PAGE EXTRACT ▸
BTW, one thing I forgot to add: with infoStream, it's very difficult to
extend the level of output if one wants, for example, to add logging
messages to the search part (or other parts). The reason is one would need
to permeate infoStream down too many classes. Instead, with Java logging,
each class is responsible for its own logging (by obtaining a Logger
instance given the class name). You can later turn on/off logging per
package/class.

Perhaps instead of introducing Java logging then (if you're too against it),
we could introdue a static InfoStream class, with a static message() and
isVerbose() methods. That way, all classes who wish to log any message can
use it and it will be easier to add messages in the future from other
classes.
Even though it won't allow controlling which classes/packages will output to
the log file, it will give easier extension to Lucene logging. Would that
make more sense?

I still would prefer to see Java logging embedded, but if that's
unacceptable by the community, then having the above solution is better than
what we have today.

On Fri, Dec 5, 2008 at 9:38 PM, Shai Erera <[EMAIL PROTECTED]> wrote:

> Have you ever tried to debug your search application after it was shipped
> to a customer? When problems occur on the customer end, you cannot very
> easily reproduce problems because customers don't like to give you access to
> their systems, not always they are willing to share the index with you and
> let alone the documents that have been indexed.
>
> Logging is very common in products just for that purpose. Of course I can
> use debugging when something happens in my development environment. But
> that's not the case after the product has shipped.

TASK INSTRUCTIONS ▸
Answer these questions from the logging thread above:
(a) With Java logging, what does each class use to obtain its Logger instance?
(b) What two static methods would the proposed InfoStream class have?
(c) In the message quoted from Dec 5, 2008, what do customers not like to give?

EXCERPTED RECORDS ▸
## monoclinic Sr$_{2}$RbIO$_{6}$ [P2$_{1}$, #4]
ML-DFT (r2SCAN) results
effective mass of holes: 12.6 m_0

## ZnGa4SnCl8 [P21/c]
ML-r2SCAN+rVV10 results
effective mass of holes: 2.03 m_0

## monoclinic C$_{6}$H$_{3}$FeAl$_{2}$O$_{5}$ [C2/c, #15]
ML-r2SCAN+rVV10 results
effective mass of holes: 18.5 m_0

## orthorhombic Nd$_{3}$LaS$_{2}$O$_{4}$ [Pmmn, #59]
ML-DFT (r2SCAN) results
effective mass of holes: 1.18 m_0

## hexagonal FrCs$_{3}$Te$_{3}$H$_{2}$Pd$_{2}$ [P6$_{3}$/mmc, #194]
ML-r2SCAN+rVV10 results
effective mass of holes: 1.77 m_0

## monoclinic PuLaTl$_{2}$S$_{4}$ [P2/m, #10]
ML-r2SCAN+rVV10 results
effective mass of holes: 2.50 m_0

## tetragonal Cd$_{2}$ZnSrF$_{8}$ [I-4m2, #119]
ML-DFT (r2SCAN) results
effective mass of holes: 5.1 m_0

## hexagonal CoBO$_{3}$ [P6$_{3}$22, #182]
ML-DFT (r2SCAN) results
effective mass of holes: 3.6 m_0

ANSWER SECTION ▸
(a) The class name.
(b) message() and isVerbose().
(c) Access to their systems.